As calls on Congress for Glass-Steagall restoration get louder, the possibility is emerging that the Act may be immediately needed (among other far more important objectives) to save the commercial bank of JPMorgan Chase.


All reports now are that the bank was unquestionably using its huge inflow of commercial bank deposits to build up its immense derivatives position (nominal value at least $70 trillion), including becoming the "whale" within the global credit default swaps market. 
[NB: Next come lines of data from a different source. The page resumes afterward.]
DFT results

Tl2AgBSe4 (space group Pc) by DFT-PBEsol -> mass per unit volume 7.15 g/cm³
RbCuO2 (space group Cmcm) by DFT-r2SCAN -> mass per unit volume 3.87 g/cm³, energy above the convex hull of competing phases -95 meV per atom, cohesive energy (E_coh) 3.72 eV per atom
indium oxide fluoride (InOF) (space group Pbcm) by DFT-r2SCAN -> mass per unit volume 6.60 g/cm³, energy above the convex hull of competing phases 37 meV per atom, cohesive energy (E_coh) 4.31 eV per atom; vs observed: InOF (Fddd): density = 6.6 g/cm³
ZnNiMn3O8 (space group P1) by DFT-PBE -> mass per unit volume 5.28 g/cm³, energy above the convex hull of competing phases 28 meV per atom, cohesive energy (E_coh) 4.77 eV per atom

First-principles data

Experiment gives RuGe (P213) a band gap of 0.15 eV (B20 cubic, ceramic, electrical resistivity). At the r²SCAN-L level, B20 RuGe shows a calculated bandgap of 0.14 eV.

When Ag5SbS4 (Cmc21) is measured, the band gap is 1.6 eV (stephanite). According to HLE17, Ag5SbS4 [Cmc21] (on the r2SCAN structure) has a calculated bandgap of 1.41 eV.

When CsB3O5 (P212121) is measured, the optical gap is 7.42 eV (absorption edge). According to DFT-PBEsol, orthorhombic CsB₃O₅ [P2₁2₁2₁] has a calculated bandgap of 5.49 eV.

In the lab, TlHgCl3 (Pnma) shows a band gap of 2.74 eV (single crystal, 292 K, optical absorption edge). At the B3LYP level, orthorhombic TlHgCl₃ [Pnma] (remark: it relaxed far from the starting structure) shows a calculated bandgap of 4.31 eV.

When LuMnO3 (P63cm) is measured, the band gap is 1.1 eV (single crystal, onset of optical conductivity). At the RPBE level, h-LuMnO₃ [P6₃cm] shows a calculated bandgap of 0.60 eV.

Experimentally, CoSb2O6 (P42/mnm) has an optical gap of 1.82 eV (powder, UV-visible spectroscopy). At the HSE06+D3 level, trirutile CoSb₂O₆ (remark: D3 may have made this false) shows a calculated bandgap of 2.10 eV.

At the B3LYP level, KAg2SbS4 [I-42m] (on the r2SCAN+rVV10 structure) shows a calculated bandgap of 1.55 eV.

When Sb5O7I (P21/c) is measured, the optical gap is 3.3 eV (2MC, single crystal, 298 K, optical absorption edge). According to G0W0 from HSE06, monoclinic Sb₅O₇I [P2₁/c] (geometry from r2SCAN plus rVV10 nonlocal correlation) has a calculated bandgap of 4.52 eV.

W2ReN3 (P4/mmm)
functional: r²SCAN
bulk modulus: 382 GPa

K2Ga2GeAs4 (Ibam), gap: HSE06, wavelength: 808, thickness: 500
functional: r2SCAN with independent particles and HSE06's gap, where absorption reaches 1 per μm
remark: 0.90 eV above the gap
photon energy at which absorption reaches 1 per μm: 2.12 eV

Ti5Al2C3 MAX phase
functional: r²SCAN
formation energy: -0.85 eV/atom

CoRhGe2 (Pmn2_1)
functional: r²SCAN
shear modulus: 75 GPa
Young's modulus: 195 GPa

Y3Ni2Ge3Si (I41md)
functional: r²SCAN
magnetic moment: 0.00 μB/atom

FeCoAl2 (Fm-3m), no spin
functional: r²SCAN
shear modulus: 141 GPa
Young's modulus: 343 GPa

CaCo3O5 (Cmcm)
functional: r²SCAN
volume: 9.6 Å³/atom

ThCdTl2 (P4/mmm)
functional: r²SCAN
magnetic moment: 0.00 μB/atom

BaCaCdP2 (Cmc2_1)
functional: HSE
formation energy: -0.97 eV/atom

Zn2Fe(CN)6 (P-31m)
functional: r2SCAN+rVV10
density: 3.03 g/cm³
energy above competing phases: 245 meV/atom
cohesive energy: 5.42 eV/atom
lab value: Zn2Fe(CN)6 (phase not stated): density 1.85 g/cm³ (powder, 298 K)

HeZnTe (F-43m)
functional: HSE06 with spin-orbit coupling
band gap with spin-orbit coupling in HSE06: 2.27 eV
split-off energy of the valence edge in HSE06: 0.957 eV
spin splitting at the valence edge in HSE06: 0.000 meV
spin splitting at the conduction edge in HSE06: 11 meV
Rashba coefficient of the conduction edge in HSE06: 0.51 eV Å
share of the conduction edge's spins on one axis in HSE06: 50 %

CdPbPo2 (P2_12_12_1)
functional: r2SCAN+rVV10
formation energy: -0.26 eV/atom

crystal; symmetry; system; functional; remark; overall reaction energy per atom removed [eV]
F-terminated m-HfO2(-111) (18.3 F nm⁻²); -; reaction Hf* + 4 F* + 3 CH3COOH(g) → Hf vacancy + HfF(CH3COO)3(g) + 3 HF(g) at a top Hf atom (originally bonded to already come out onto the surface, 6.3 Å from its site, and has 6 F), rebuilt surface, 1.31 nm² simulation cell; r2SCAN+rVV10; "this method missed its lab check on which materials etch; the surface has many rebuilt forms, and lower ones may exist; the surface is metastable, as it has a lower form"; 2.94
amorphous Al2O3 with 7.2 F per nm²; -; reaction Al* + 3 F* + 2 PMe3(g) → Al vacancy + AlF3(PMe3)2(g) at a top Al atom (originally bonded to 2 O and 2 F), 1.11 nm² cell; RPBE//r2SCAN+rVV10; "not checked against measurements; one patch of a glass that a learned potential made; the surface is metastable, as it has a lower form"; 0.15
(-111) face of β-ZrF4; -; reaction Zr* + 4 F* + 2 Zn(C2H5)2(g) → Zr vacancy + ZrF2(C2H5)2(g) + 2 ZnF(C2H5)(g) at a top Zr atom (originally bonded to 6 F), 1.80 nm² supercell; rev-vdW-DF2//r2SCAN+rVV10; r2SCAN+rVV10 missed its lab check on which materials etch; 4.39
δ-ZnCl2 (100) slab; -; reaction Zn* + 2 Cl* + 2 HCOOH(g) → Zn vacancy + Zn(HCOO)2(g) + 2 HCl(g) at a top Zn atom (originally bonded to 4 Cl), 1.82 nm² supercell; r2SCAN+rVV10; this method missed its lab check on which materials etch; 3.38
F-terminated m-ZrO2(-111) (18.0 F nm⁻²); -; reaction Zr* + 4 F* + CH3OH(g) → Zr vacancy + ZrF3(OCH3)(g) + HF(g) at a top Zr atom (originally bonded to already come out onto the surface, 6.4 Å from its site, and has 6 F), rebuilt surface, 1.33 nm² simulation cell; rev-vdW-DF2//r2SCAN+rVV10; "r2SCAN+rVV10 missed its lab check on which materials etch; the surface has many rebuilt forms, and lower ones may exist; the surface is metastable, as it has a lower form"; 2.35
(110) surface of MgF2; -; reaction Mg* + 2 F* + 2 SiCl4(g) → Mg vacancy + MgCl2(g) + 2 SiFCl3(g) at a top Mg atom (originally bonded to 5 F), 1.58 nm² supercell; ωB97M-V//r2SCAN+rVV10; r2SCAN+rVV10 missed its lab check on which materials etch; 4.49
bulk YF3; Pnma; etch reaction YF3(s) + 2 C2H6(g) → YF(C2H5)2(g) + 2 HF(g); rev-vdW-DF2//r2SCAN+rVV10; only r2SCAN+rVV10 has a lab check's verdict; 9.45
(0001) surface of LaF3; -; reaction La* + 3 F* + 3 SiCl4(g) → La vacancy + LaCl3(g) + 3 SiFCl3(g) at a top La atom (originally bonded to 9 F), 1.33 nm² supercell; HSE06-D3(BJ)//r2SCAN+rVV10; r2SCAN+rVV10 missed its lab check on which materials etch; 4.52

First-principles data

MACE-MPA-0 (machine-learned potential) run on Pb2SSe (R-3m), at 0.5 GPa finished: minimum optical phonon frequency ω_min at the Γ point (imaginary modes negative) = 44.73 cm-1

DFT results

rev-vdW-DF2 gives PtSnZrS4Se2 [Cm, No. 8] (remark: doubtful: the cell and its end members may not have kept one structure) an energy of mixing from ZrSn2S4Se2 and ZrPt2S4Se2 in the Cm structure of 0.027 meV/atom.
Compound & Case & Functional & Remark & Activation energy for permeation, from the gas phase to the top of the easiest path through the glass [eV] & Migration barrier from the lowest-energy site to the highest saddle point on the most favorable path through the glass [eV] \\
\hline
amorphous hydrogenated silicon carbonitride (a-SiCN:H) containing 39 at.% hydrogen (Si$_{36}$N$_{22}$C$_{28}$H$_{54}$ model) & one CO2 molecule, bottleneck ring of one model cell (12 Si, 5 C, 7 N), center-to-nearest-atom distance 1.79 Å in the undisturbed glass, minimum contact distance 1.99 Å (O···H) & rev-vdW-DF2 on r²SCAN+rVV10 geometries & not checked against measurements; the glass is a bond-switching model; for the intact gas, which may also react with the glass & 1.32 & 1.83 \\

Having bet wrong and lost, JPM Chase now faces the task of getting out of its positions in a market which is basically illiquid, where what liquidity there was was largely being provided by - JPM Chase. It can be forced to exit in a long and painful process with many, many billions in losses. And the money it is losing, came from the flow of its depositors' FDIC-insured, Federally protected commercial-bank accounts. (does this make any sense?)


Today we learn that the quickly "resigned" chief risk officer of the whole bank, Ina Drew, is being immediately replaced by JPM Chase executive Matt Zames. Zames just happens to be the head of the financial sector-wide Treasury Borrowing Advisory Committee, which meets at least quarterly by statute with the U.S. Treasury to consult (and act) on financial conditions. 


In effect, the risk-run-wild at JPM Chase is now put under protection of a close Geithner/Bernanke collaborator. In September 2008, Jamie Dimon dispatched Zames to Bear Stearns to put that bank under, which Zames did by immediately calling the Fed and insisting that Bear Stearns "would not last another day," leading to the Fed giving Bear Stearns to JPM Chase virtually for nothing with a $30 billion infusion from the Fed buying Bear's bad assets.


More ironically, Zames "came up" in speculative finance as an executive of LTCM, so he is expert in dealing (unsuccessfully) with exactly the situation JPM Chase has now speculated itself into.